Find all positive integers $m$ and $n$ such that the inequality: \[ [ (m+n) \alpha ] + [ (m+n) \beta ] \geq [ m \alpha ] + [n \beta] + [ n(\alpha+\beta)] \] is true for any real numbers $\alpha$ and $\beta$. Here $[x]$ denote the largest integer no larger than real number $x$.
Problem
Source: China TST 2005
Tags: inequalities, function, floor function, inequalities unsolved
27.04.2010 11:49
shobber wrote: Find all positive integers $m$ and $n$ such that the inequality \[\lfloor (m+n) \alpha \rfloor+ \lfloor (m+n) \beta \rfloor \ge \lfloor m \alpha \rfloor + \lfloor n \beta \rfloor + \lfloor n(\alpha+\beta) \rfloor\] is true for any real numbers $\alpha$ and $\beta$. Here $\lfloor x \rfloor$ denotes the largest integer less than or equal to $x$. Are $\alpha$ and $\beta$ really supposed to be real? Not just positive real? Since for real numbers $\alpha$ and $\beta$, the questions becomes quite easy.. Proof. Let $\alpha$, $\beta$ be integers. Then the inequality $(m-n)\beta \ge 0$ must hold true.
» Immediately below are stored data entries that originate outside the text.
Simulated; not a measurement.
{"formula": "BaBi2F12", "space_group": "P1", "property": "orbital make-up of the electronic states", "method": {"name": "r²SCAN+rVV10, with Löwdin's projections of the states", "program": "our DFT code", "known_error": "In our tests on 61 crystals, our DFT code and VASP agreed within 0.05 eV on a centre and 1 point on a share nine times in ten, but another choice of orbitals often changes a share by 10 to 60% of itself, and typically moves a centre by 0.1 eV, or by 0.3 for an early metal's d and 0.7 for a metal's p."}, "notes": ["Our DFT code projects the states on free atoms' orbitals, made orthogonal by Löwdin's method, and our own script averages over energy, so counts and shares are approximate.", "A shell's centre is the mean energy of the middle 80% of its filled states, over all its element's atoms, and its marks are the means around their 10% and 90% points. Its count includes its share of the bonds, so a formally empty shell has one too.", "What a shell has below the lowest energy that is counted, as in the 2s bands of N, O and F, is left out, so its count can be short.", "Energies are from the valence-band top, and states are counted down to −12 eV, or −17 for Ba 5p and Bi 6s. A shell may have gaps between its marks, so its centre is a mean and needn't be a level. Weight in a distant band can pull a mark far out, and the centre too.", "The shares of the highest filled and the lowest empty state are means over any states that are degenerate with them. Those within 0.3 eV can differ, since a flatter band nearby can outweigh that state.", "The rest of the states lies in shells that aren't named, such as most elements' outer s, or in no orbital, as between the atoms. Most metals' empty p shells aren't projected on, so their neighbours' counts and shares take in part of that weight.", "The empty d shell of Ba is projected on for the shares, and not for the counts.", "The d shell of Ba is wide enough to take in part of the neighbours' states, so its weight in the filled states can be too high.", "These states are calculated without spin–orbit coupling, which would split Ba 5p and Bi 6p.", "The remaining notes are on the crystal's structure and ground state.", "The gap of a halide in r²SCAN+rVV10 is typically 25 to 35% too narrow, by our tests."], "caution": "The crystal's structure or ground state is in some doubt; see the notes after the results.", "structure": {"cell": {"a": 5.146, "b": 5.701, "c": 9.095, "alpha": 96.28, "beta": 106.34, "gamma": 111.84}, "sites": [["Ba", "1a", 0, 0, 0], ["Bi", "1a", 0.1067, 0.4626, 0.6428], ["Bi", "1a", 0.4052, 0.6824, 0.2594], ["F", "1a", 0.0565, 0.5324, 0.0448], ["F", "1a", -0.0374, 0.7095, 0.7344], ["F", "1a", 0.1571, 0.3484, 0.299], ["F", "1a", 0.1838, 0.8957, 0.2893], ["F", "1a", 0.3108, 0.242, 0.6054], ["F", "1a", 0.3335, 0.7332, 0.5474], ["F", "1a", 0.4583, 0.6444, 0.8506], ["F", "1a", 0.5497, 0.4571, 0.1471], ["F", "1a", 0.5759, -0.0472, 0.1396], ["F", "1a", 0.7801, 0.8366, 0.4402], ["F", "1a", 0.7436, 0.3163, 0.4512], ["F", "1a", 0.9037, 0.206, 0.7565]], "relaxed_in": "r²SCAN+rVV10", "starting_structure": "a guess, made by putting other elements into another crystal's structure, and relaxing or resizing it with learned potentials"}, "values": {"filled_shells": {"Ba 5p": {"electrons_per_atom": 6.0, "centre_eV": -8.44, "lower_mark_eV": -8.6, "upper_mark_eV": -7.0}, "Bi 6s": {"electrons_per_atom": 0.9, "centre_eV": -7.57, "lower_mark_eV": -8.1, "upper_mark_eV": -7.3}, "Bi 6p": {"electrons_per_atom": 0.8, "centre_eV": -3.18, "lower_mark_eV": -3.6, "upper_mark_eV": -2.0}, "F 2p": {"electrons_per_atom": 5.6, "centre_eV": -1.26, "lower_mark_eV": -3.4, "upper_mark_eV": -0.3}}, "shares_within_0.3_eV_of_the_valence_band_top_percent": {"F 2p": 99, "the rest": 1}, "shares_within_0.3_eV_of_the_conduction_band_bottom_percent": {"F 2p": 53, "Bi 6s": 37, "Bi 6p": 1, "the rest": 9}, "shares_of_the_highest_filled_state_percent": {"F 2p": 99, "the rest": 1}, "shares_of_the_lowest_empty_state_percent": {"F 2p": 50, "Bi 6s": 34, "Bi 6p": 1, "the rest": 15}}, "ground_state": {"method": "r²SCAN+rVV10", "program": "our DFT code", "energy_above_hull_meV_per_atom": 38, "magnetic_order": "none"}, "notes_on_the_results": {"notes": ["The highest energy at which Ba 5p holds most of the states is −8.34 eV, and the next band begins 0.45 eV above that.", "The remaining notes are on the crystal's structure and ground state.", "The crystal's relaxation moved far from the starting structure.", "The crystal lies 38 meV per atom above another structure of this formula, one built by analogy with a form of AgBi₂F₁₂, in space group P-1."]}, "run_times": {"this_property": ["Our DFT code, r²SCAN+rVV10 single point with density of states, 2 runs (15 atoms, 90 k-points, 924-point k-mesh for the density of states): 81 s to 2.1 min each on 16 vCPUs.", "Of these, the runs added for the analysis of the shells (methods run: r²SCAN+rVV10) used 34 vCPU-minutes.", "Of these, the runs added for the analysis of the band edges (methods run: r²SCAN+rVV10) used 22 vCPU-minutes.", "A calculation may also rest on runs that weren't added for it."]}}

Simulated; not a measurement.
{"formula": "Ca3Pd4As4", "space_group": "Pmmm", "property": "relaxed structure and formation energy", "method": {"name": "r²SCAN", "program": "dft", "known_error": "On compounds other than oxides and halides in our tests, it missed measured formation enthalpies by 0.06 eV per atom and volumes by 1.6% on average. Its competing phases and elements may have used any of our builds. Put on one zero, their energies agreed within 0.13 meV per atom in nine of ten, but about one magnetic run in fifty ended in another state."}, "notes": ["A learned potential took the relaxation's first steps, and DFT finished it. No distortion of lower symmetry was looked for, except any that an order of spins or orbitals brings, so the crystal may be unstable against one.", "The hull is built from a list of measured and predicted phases of these elements, in the same method. Most of those were relaxed by a learned potential and then loosely by DFT, which in a few left the potential's cell as it was.", "In our tests the cohesive energies of 22 transition metals missed by 0.4 eV per atom on average, and a compound carries its elements' errors in proportion.", "The states at the Fermi level are averaged over about 0.1 eV.", "A label such as Ca1 counts that element's sites, in the structure's order.", "The formation energy is relative to fcc Ca, fcc Pd (ferromagnetic in r²SCAN, unlike the real metal; the moments lower that metal by about 10 meV per Pd atom) and black As (not its usual form)."], "structure": {"cell": {"a": 4.089, "b": 4.269, "c": 12.635}, "sites": [["Ca", "1a", 0, 0, 0], ["Ca", "2r", 0, 0.5, 0.2994], ["Pd", "1c", 0, 0, 0.5], ["Pd", "1h", 0.5, 0.5, 0.5], ["Pd", "2s", 0.5, 0, 0.1882], ["As", "2s", 0.5, 0, 0.3806], ["As", "2t", 0.5, 0.5, 0.0985]], "relaxed_in": "r²SCAN", "before_relaxation": {"source": "a calculated one, made by putting other elements into a structure from the Materials Project or the Crystallography Open Database and relaxing it with the learned potential PET-OMat", "space_group": "Pmmm", "cell": {"a": 4.153, "b": 4.277, "c": 12.732}, "sites": [["Ca", "1a", 0, 0, 0], ["Ca", "2r", 0, 0.5, 0.2979], ["Pd", "1c", 0, 0, 0.5], ["Pd", "1h", 0.5, 0.5, 0.5], ["Pd", "2s", 0.5, 0, 0.1899], ["As", "2s", 0.5, 0, 0.382], ["As", "2t", 0.5, 0.5, 0.0986]]}}, "values": {"formation_energy_eV_per_atom": -0.964, "energy_above_hull_meV_per_atom": 0, "cohesive_energy_eV_per_atom": 4.07, "band_gap_eV": 0.0, "states_at_fermi_level_per_eV_per_atom": 0.34, "unenhanced_sommerfeld_coefficient_mJ_per_K2_per_mol_of_atoms": 0.81, "density_g_per_cm3": 6.37, "volume_Å3_per_atom": 20.05, "magnetic_order": "none", "dimensions_of_bonding": 3, "is_polar": false, "nearest_neighbours_Å": {"Pd–As": 2.42, "Ca–As": 3.13, "Ca–Pd": 3.14}, "neighbours": {"Ca1": "4 Pd at 3.14 Å and 8 As at 3.21 Å", "Ca2": "6 As (4 at 3.13 and 2 at 3.26 Å) and 8 Pd (2 at 3.26, 4 at 3.27 and 2 at 3.31 Å) [CaAs₆ trigonal prism]", "Pd1": "4 As at 2.54 Å and 4 Pd at 2.96 Å [PdAs₄ square, angles 73 to 107°]", "Pd2": "4 As at 2.61 Å, 4 Pd at 2.96 Å and 4 Ca at 3.26 Å", "Pd3": "3 As (2 at 2.42 and 1 at 2.43 Å) and 2 Ca at 3.14 Å [PdAs₃ trigonal plane]", "As1": "5 Pd (1 at 2.43, 2 at 2.54 and 2 at 2.61 Å) and 4 Ca at 3.13 Å", "As2": "2 Pd at 2.42 Å, 1 As at 2.49 Å and 6 Ca (4 at 3.21 and 2 at 3.26 Å)"}, "lowest_mixture_of_other_formulas": [{"formula": "Ca5Pd6As6", "space_group": "Pmma", "share_of_atoms": 0.515, "formation_energy_eV_per_atom": -0.997, "structure_is_by_analogy": true}, {"formula": "Ca2Pd3As3", "space_group": "Immm", "share_of_atoms": 0.485, "formation_energy_eV_per_atom": -0.917, "structure_is_by_analogy": true}], "energy_above_that_mixture_meV_per_atom": -6}, "notes_on_the_results": {"notes": ["Through its 8 As, Ca1 shares faces with 4 Ca, edges with 8 Ca and 4 Pd, and corners with 8 Ca and 8 Pd. Through its 6 As, Ca2 shares faces with 2 Ca, edges with 4 Ca and 8 Pd, and corners with 8 Ca (Ca–As–Ca 135 to 142°) and 8 Pd. Through their 4 As, Pd1 and Pd2 each share edges with 4 Ca and 6 Pd, and corners with 8 Ca and 4 Pd (Pd–As–Pd 125 to 126°). Through its 3 As, Pd3 shares edges with 6 Ca, and corners with 4 Ca and 6 Pd (Pd–As–Pd 124 to 126°).", "Another structure of this formula, one from Alexandria in space group Immm, lies 20 meV per atom above the crystal.", "The relaxed crystal is itself among the listed phases, one built by analogy with a form of Sr₃Pd₄As₄.", "No lower state came from starting with parallel or opposed spins."]}, "run_times": {"relaxation_and_ground_state": ["r²SCAN single point, 7 runs (11 atoms): from 16 s (144 k-points, light settings) to 38 s (420 k-points) on 4 vCPUs (AMD EPYC), summing to 3.0 min.", "r²SCAN single point, 4 runs (22 atoms, 72 k-points, spin-polarised, light settings): 21 to 29 s each on 16 vCPUs (AMD EPYC), summing to 1.7 min.", "r²SCAN relaxation (11 atoms, 196 k-points, 5 steps): 12 s on 16 vCPUs (AMD EPYC).", "r²SCAN single point with band energies (11 atoms, 196 k-points, bands at 207 k-points): 12 s on 16 vCPUs (AMD EPYC).", "Together these used 46 vCPU-minutes."]}}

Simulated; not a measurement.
{"formula": "MnFeO(BO3)", "space_group": "Pnma", "property": "orbital make-up of the electronic states", "method": {"name": "r²SCAN+U (U = 1.7 eV on Mn and 2.5 eV on Fe), with Löwdin's projections of the states", "program": "our DFT code", "known_error": "In our tests on eleven compounds of Cr to Ni, VASP's U, which acts on other orbitals than our DFT code's, gave the d states 1 to 9 points more of the valence edge, in one made the lowest empty state another band's, and moved the d states' centre up by up to 0.4 eV and the anion's p down by up to 0.6 in the five where those were compared, while another choice of orbitals often changes a share by 10 to 60% of itself."}, "notes": ["Our DFT code projects the states on free atoms' orbitals, made orthogonal by Löwdin's method, and our own script averages over energy, so counts and shares are approximate.", "A shell's centre is the mean energy of the middle 80% of its filled states, over all its element's atoms, and its marks are the means around their 10% and 90% points. Its count includes its share of the bonds, so a formally empty shell has one too.", "What a shell has below the lowest energy that is counted, as in the 2s bands of N, O and F, is left out, so its count can be short.", "Energies are from the valence-band top, and states are counted down to −12 eV. A shell may have gaps between its marks, so its centre is a mean and needn't be a level. Weight in a distant band can pull a mark far out, and the centre too.", "The U lowers the filled states of the shell that it acts on and raises the empty ones, so these figures depend on its size.", "The shares of the highest filled and the lowest empty state are means over any states that are degenerate with them. Those within 0.3 eV can differ, since a flatter band nearby can outweigh that state.", "The rest of the states lies in shells that aren't named, such as most elements' outer s, or in no orbital, as between the atoms. Most metals' empty p shells aren't projected on, so their neighbours' counts and shares take in part of that weight.", "The remaining notes are on the crystal's structure and ground state.", "In our tests on oxides, the gap in r²SCAN with a U missed measured ones by 0.5 eV on average, and was about as often too wide as too narrow.", "r²SCAN+U can choose the wrong magnetic order, or give one to a crystal that really has none."], "values": {"filled_shells": {"Mn 3d": {"electrons_per_atom": 5.2, "centre_eV": -2.66, "lower_mark_eV": -5.5, "upper_mark_eV": -0.7}, "Fe 3d": {"electrons_per_atom": 5.7, "centre_eV": -7.14, "lower_mark_eV": -8.7, "upper_mark_eV": -3.3}, "B 2p": {"electrons_per_atom": 1.0, "centre_eV": -6.4, "lower_mark_eV": -7.9, "upper_mark_eV": -3.7}, "O 2p": {"electrons_per_atom": 5.1, "centre_eV": -4.71, "lower_mark_eV": -7.9, "upper_mark_eV": -2.0}}, "shares_within_0.3_eV_of_the_valence_band_top_percent": {"Mn 3d": 49, "O 2p": 44, "Fe 3d": 4, "B 2p": 1, "the rest": 2}, "shares_within_0.3_eV_of_the_conduction_band_bottom_percent": {"Fe 3d": 93, "O 2p": 5, "Mn 3d": 1, "the rest": 2}, "shares_of_the_highest_filled_state_percent": {"O 2p": 49, "Mn 3d": 47, "Fe 3d": 3, "B 2p": 1, "the rest": 1}, "shares_of_the_lowest_empty_state_percent": {"Fe 3d": 91, "O 2p": 4, "Mn 3d": 1, "the rest": 4}}, "structure": {"cell": {"a": 9.55, "b": 3.158, "c": 9.453}, "sites": [["Mn", "4c", 0.0976, 0.25, 0.1823], ["Fe", "4c", 0.116, 0.25, 0.5641], ["B", "4c", 0.1733, 0.25, 0.8678], ["O", "4c", 0.0047, 0.25, 0.3842], ["O", "4c", 0.0326, 0.25, 0.8729], ["O", "4c", 0.2432, 0.25, 0.7387], ["O", "4c", 0.2495, 0.25, 0.9941]], "relaxed_in": "r²SCAN+U (U = 1.7 eV on Mn and 2.5 eV on Fe)", "starting_structure": "a calculated one from the Materials Project"}, "ground_state": {"method": "r²SCAN+U", "program": "our DFT code", "energy_above_hull_meV_per_atom": 10, "magnetic_order": "ferrimagnetic"}, "notes_on_the_results": {"notes": ["The remaining notes are on the crystal's structure and ground state.", "The crystal's relaxation began in space group Pm with 28 atoms in the primitive cell, and ended within 0.03 Å of the higher symmetry of space group Pnma."]}, "run_times": {"this_property": ["Our DFT code, r²SCAN+U single point with density of states (28 atoms, 81 k-points, 648-point k-mesh for the density of states, spin-polarised): 4.2 min on 16 vCPUs (Intel Xeon)."]}}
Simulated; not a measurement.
{"formula": "La2YIr9", "space_group": "R-3m", "property": "relaxed structure and formation energy", "method": {"name": "r²SCAN", "program": "dft", "known_error": "On alloys and other crystals with few anions or none in our tests, it missed measured formation enthalpies by 0.05 eV per atom and volumes by 1.5% on average. Its competing phases and elements may have used any of our builds. Put on one zero, their energies agreed within 0.13 meV per atom in nine of ten, but about one magnetic run in fifty ended in another state."}, "notes": ["A learned potential took the relaxation's first steps, and DFT finished it. No distortion of lower symmetry was looked for, except any that an order of spins or orbitals brings, so the crystal may be unstable against one.", "The values with spin–orbit coupling rest on a further run, with no atom moved. All the others leave it out.", "The hull is built from a list of measured and predicted phases of these elements, in the same method. Most of those were relaxed by a learned potential and then loosely by DFT, which in a few left the potential's cell as it was.", "In our tests the cohesive energies of 22 transition metals missed by 0.4 eV per atom on average, and a compound carries its elements' errors in proportion.", "The states at the Fermi level are averaged over about 0.1 eV.", "A label such as Ir1 counts that element's sites, in the structure's order.", "The formation energy is relative to double hcp La, hcp Y (ferromagnetic in r²SCAN, unlike the real metal; the moments lower that metal by about 40 meV per Y atom) and fcc Ir.", "Our list of phases has no other structure of this formula, so none was compared."], "values": {"formation_energy_eV_per_atom": -0.575, "energy_above_hull_meV_per_atom": 36, "cohesive_energy_eV_per_atom": 6.92, "band_gap_eV": 0.0, "states_at_fermi_level_per_eV_per_atom": 0.8, "unenhanced_sommerfeld_coefficient_mJ_per_K2_per_mol_of_atoms": 1.89, "density_g_per_cm3": 15.91, "volume_Å3_per_atom": 18.24, "magnetic_order": "none", "formation_energy_with_spin_orbit_eV_per_atom": -0.58, "band_gap_with_spin_orbit_eV": 0.0, "states_at_fermi_level_with_spin_orbit_per_eV_per_atom": 0.79, "dimensions_of_bonding": 3, "is_polar": false, "nearest_neighbours_Å": {"Ir–Ir": 2.6, "Y–Ir": 3.08, "La–Ir": 3.11}, "neighbours": {"La": "12 Ir (6 at 3.11, 3 at 3.16 and 3 at 3.43 Å), 3 La at 3.40 Å and 1 Y at 3.72 Å", "Y": "18 Ir (6 at 3.08 and 12 at 3.40 Å) and 2 La at 3.72 Å", "Ir1": "6 Ir at 2.78 Å and 6 La at 3.16 Å [icosahedron]", "Ir2": "9 Ir (3 at 2.60, 3 at 2.64 and 3 at 3.08 Å) and 3 Y at 3.08 Å", "Ir3": "7 Ir at 2.60 to 2.78 Å, 3 La (2 at 3.11 and 1 at 3.43 Å) and 2 Y at 3.40 Å [icosahedron]"}, "lowest_mixture_of_other_formulas": [{"formula": "LaY2Ir9", "space_group": "R-3m", "share_of_atoms": 0.5, "formation_energy_eV_per_atom": -0.636, "structure_is_from": "Alexandria"}, {"formula": "LaIr2", "space_group": "Fd-3m", "share_of_atoms": 0.375, "formation_energy_eV_per_atom": -0.781, "structure_is_from": "the Materials Project"}, {"formula": "Ir", "share_of_atoms": 0.125}], "energy_above_that_mixture_meV_per_atom": 36}, "structure": {"cell": {"a": 5.329, "c": 26.696}, "sites": [["La", "6c", 0, 0, 0.1394], ["Y", "3a", 0, 0, 0], ["Ir", "3b", 0, 0, 0.5], ["Ir", "6c", 0, 0, 0.3317], ["Ir", "18h", 0.1646, 0.8354, 0.4127]], "relaxed_in": "r²SCAN", "before_relaxation": {"source": "a calculated one from the Alexandria database", "space_group": "R-3m", "cell": {"a": 5.358, "c": 26.839}, "sites": [["La", "6c", 0, 0, 0.1395], ["Y", "3a", 0, 0, 0], ["Ir", "3b", 0, 0, 0.5], ["Ir", "6c", 0, 0, 0.3319], ["Ir", "18h", 0.1649, 0.8351, 0.4131]]}}, "notes_on_the_results": {"notes": ["No lower state came from starting with parallel or opposed spins."]}, "run_times": {"relaxation_and_ground_state": ["The learned potential PET-MAD, first guess at the structure, which DFT may not use (12 atoms): 15 s on 4 vCPUs (AMD EPYC).", "r²SCAN single point, 10 runs (12 atoms): from 12 s (49 k-points, spin-polarised) to 31 s (196 k-points, spin-polarised, light settings) on 4 vCPUs, summing to 3.6 min.", "r²SCAN single point, 2 runs (12 atoms, 196 k-points, spin-polarised, light settings): 20 to 21 s each on 16 vCPUs (AMD EPYC).", "r²SCAN relaxation (12 atoms, 196 k-points, 5 steps): 11 s on 16 vCPUs (AMD EPYC).", "r²SCAN single point with band energies (12 atoms, 242 k-points, bands at 150 k-points): 15 s on 16 vCPUs (AMD EPYC).", "r²SCAN single point with density of states (12 atoms, 108 k-points, 864-point k-mesh for the density of states): 9 s on 16 vCPUs (AMD EPYC).", "r²SCAN+SOC single point with density of states (12 atoms, 108 k-points, 864-point k-mesh for the density of states): 25 s on 16 vCPUs (AMD EPYC).", "Together these used 42 vCPU-minutes."]}}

However, if $m>n$, we can choose a negative $\beta$, if $m<n$, we choose a positive integer $\beta$. Consequently, $m=n$. The inequality becomes \[\lfloor 2m \alpha \rfloor + \lfloor 2m \beta \rfloor \ge \lfloor m \alpha \rfloor + \lfloor m \beta \rfloor + \lfloor m(\alpha+ \beta) \rfloor .\] Define integers $A$ and $B$, such that we have $A > m \alpha \ge A-1$ and $B>m \beta \ge B-1$. Now we can split the problem up into three cases: $\bullet$ $2A > 2m \alpha \ge 2A-1$ and $2B > 2m \beta \ge 2B-1$, $\bullet$ $2A > 2m \alpha \ge 2A-1$ and $2B-1 > 2m \beta \ge 2B-2$, $\bullet$ $2A-1 > 2m \alpha \ge 2A-2$ and $2B-1 > 2m \beta \ge 2B-2$. A short computation shows that the inequality holds true in each of the three cases. Hence every pair $(m$, $n)=(t$, $t)$ for some positive integer $t$ fits. $\square$